Sunday, June 10, 2012
Friday, June 8, 2012
The Good Father, Noah Hawley, Fiction. In The Good Father, Noah Hawley tells the story of a young assassin through the eyes of his father. Disbelief, shock, disappointment, and guilt are all emotions that Hawley delicately and thoroughly explores as he treads through the months leading up to the shooting of a US Senator and Presidential hopeful. The story is told mainly from Paul, the father's, point of view, and is filled with questions - was I not a good enough father? Does my relationship with David's mother have something to do with this? Was I not there when he needed me? As a mother, I think that these questions can be asked about any child, but it is the answers that we get from David's journals that make him different, and make him able to pull the trigger. And to answer Paul's questions, everything had to do with David's decision. I enjoyed Hawley's ability to write from both the perspective of the son and the father.
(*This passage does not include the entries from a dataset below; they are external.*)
GaZnLuO4 [R3m] by DFT (r2SCAN) => density 7.42 g/cm^3, energy above the lowest-energy combination of other phases 40 meV atom⁻¹, cohesive energy of the solid 5.44 eV/atom
Co4InAs3 [Imm2] by r2SCAN+rVV10 => density 8.62 g/cm^3, energy above the lowest-energy combination of other phases 53 meV atom⁻¹, cohesive energy of the solid 4.11 eV/atom, DOS at EF 0.31 per eV per atom
Ta2LaSbO9 [Cmcm] by r2SCAN+D4 => density 7.33 g/cm^3, energy above the lowest-energy combination of other phases 29 meV atom⁻¹
Ru2CaGe2 [I4/mmm] by DFT (r2SCAN) => density 7.12 g/cm^3, energy above the lowest-energy combination of other phases -78 meV atom⁻¹, cohesive energy of the solid 5.04 eV/atom, DOS at EF 0.38 per eV per atom
Ni7Fe5 [P4/mmm] by DFT (r2SCAN) => density 8.64 g/cm^3, energy above the lowest-energy combination of other phases 2 meV atom⁻¹, cohesive energy of the solid 4.77 eV/atom, DOS at EF 0.53 per eV per atom
NaSbTe2 [R-3m] by r2SCAN+rVV10 => density 5.36 g/cm^3, energy above the lowest-energy combination of other phases -30 meV atom⁻¹, cohesive energy of the solid 2.77 eV/atom; vs experiment: NaSbTe2 (cubic, Fm-3m): density = 5.24 g/cm³ (X-ray density, metastable, quenched)
Pd4Sc5Si6 [Immm] by DFT (r2SCAN) => density 5.46 g/cm^3, energy above the lowest-energy combination of other phases -55 meV atom⁻¹, cohesive energy of the solid 5.30 eV/atom, DOS at EF 0.30 per eV per atom
RhMg2Ge [P63/mmc] by DFT (r2SCAN) => density 5.38 g/cm^3, energy above the lowest-energy combination of other phases -8 meV atom⁻¹, cohesive energy of the solid 3.71 eV/atom, DOS at EF 0.23 per eV per atom
Mg3SeS2 [Cc] by DFT (r2SCAN) => density 2.51 g/cm^3, energy above the lowest-energy combination of other phases 27 meV atom⁻¹, cohesive energy of the solid 3.84 eV/atom
SrSiN2 [P21/c] by DFT (r2SCAN) => density 4.33 g/cm^3, energy above the lowest-energy combination of other phases -90 meV atom⁻¹, cohesive energy of the solid 5.40 eV/atom
AlInMnS4 [R3m] by r2SCAN+rVV10 => density 3.52 g/cm^3, energy above the lowest-energy combination of other phases 71 meV atom⁻¹, cohesive energy of the solid 4.17 eV/atom
Fe2As [P4/nmm] by DFT (r2SCAN) => density 7.39 g/cm^3, energy above the lowest-energy combination of other phases 42 meV atom⁻¹, cohesive energy of the solid 4.10 eV/atom, DOS at EF 0.43 per eV per atom
CaZnAl3 [I4mm] by DFT (r2SCAN) => density 3.15 g/cm^3, energy above the lowest-energy combination of other phases -23 meV atom⁻¹, cohesive energy of the solid 3.19 eV/atom, DOS at EF 0.21 per eV per atom
Ti8O13 [R-3] by DFT (r2SCAN) => density 4.08 g/cm^3, energy above the lowest-energy combination of other phases 28 meV atom⁻¹, cohesive energy of the solid 6.72 eV/atom
indium oxybromide [Pmmn] by r2SCAN+rVV10 => density 5.49 g/cm^3, energy above the lowest-energy combination of other phases -2 meV atom⁻¹, cohesive energy of the solid 3.84 eV/atom
CaFe2O4 [Pnma] by r2SCAN+U => density 4.80 g/cm^3, energy above the lowest-energy combination of other phases -8 meV atom⁻¹; vs experiment: density = 4.68 g/cm³
Zr2InN [P63/mmc] by DFT (r2SCAN) => density 7.40 g/cm^3, energy above the lowest-energy combination of other phases -18 meV atom⁻¹, DOS at EF 0.40 per eV per atom; vs experiment: density = 7.53 g/cm³ (theoretical density from lattice parameters)
Sc2S [Pnma] by DFT (r2SCAN) => density 3.59 g/cm^3, energy above the lowest-energy combination of other phases 81 meV atom⁻¹, cohesive energy of the solid 5.00 eV/atom, DOS at EF 0.65 per eV per atom
Ca4NaB3N6 [Im-3m] by DFT (r2SCAN) => density 2.65 g/cm^3, energy above the lowest-energy combination of other phases -17 meV atom⁻¹, cohesive energy of the solid 5.33 eV/atom
NdRb2As5O15 [Cc] by DFT (r2SCAN) => density 4.12 g/cm^3, energy above the lowest-energy combination of other phases 38 meV atom⁻¹
GaBa [R-3m] by r2SCAN+rVV10 => density 4.46 g/cm^3, energy above the lowest-energy combination of other phases 18 meV atom⁻¹, cohesive energy of the solid 3.11 eV/atom, DOS at EF 0.31 per eV per atom
RuLaSi3 [I4mm] by DFT (r2SCAN) => density 5.94 g/cm^3, energy above the lowest-energy combination of other phases 4 meV atom⁻¹, cohesive energy of the solid 5.58 eV/atom, DOS at EF 0.37 per eV per atom
Zr2ScN3 [Immm] by DFT (r2SCAN) => density 6.31 g/cm^3, energy above the lowest-energy combination of other phases 2 meV atom⁻¹, cohesive energy of the solid 7.01 eV/atom, DOS at EF 0.26 per eV per atom
MoTa2Ti [Immm] by DFT (r2SCAN) => density 12.26 g/cm^3, energy above the lowest-energy combination of other phases 52 meV atom⁻¹, cohesive energy of the solid 6.62 eV/atom, DOS at EF 1.01 per eV per atom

During Paul's search for answers Hawley introduces us to other infamous shooters of the past, and their backgrounds. Paul desperately tries to reason that his son is nothing like these other people who have so publicly tried to take the life of an influential American. Scenes from this book have stayed with me - the exact moment that decides the Senator's fate in David's eyes, a moment from David's childhood that could have happened (and did) happen to anyone that he pivots his childhood upon, and a weather disaster that almost takes David's life. It is the lasting impression of Hawley's writing that makes me want to tell you to read this book - but carefully. It will make you cry.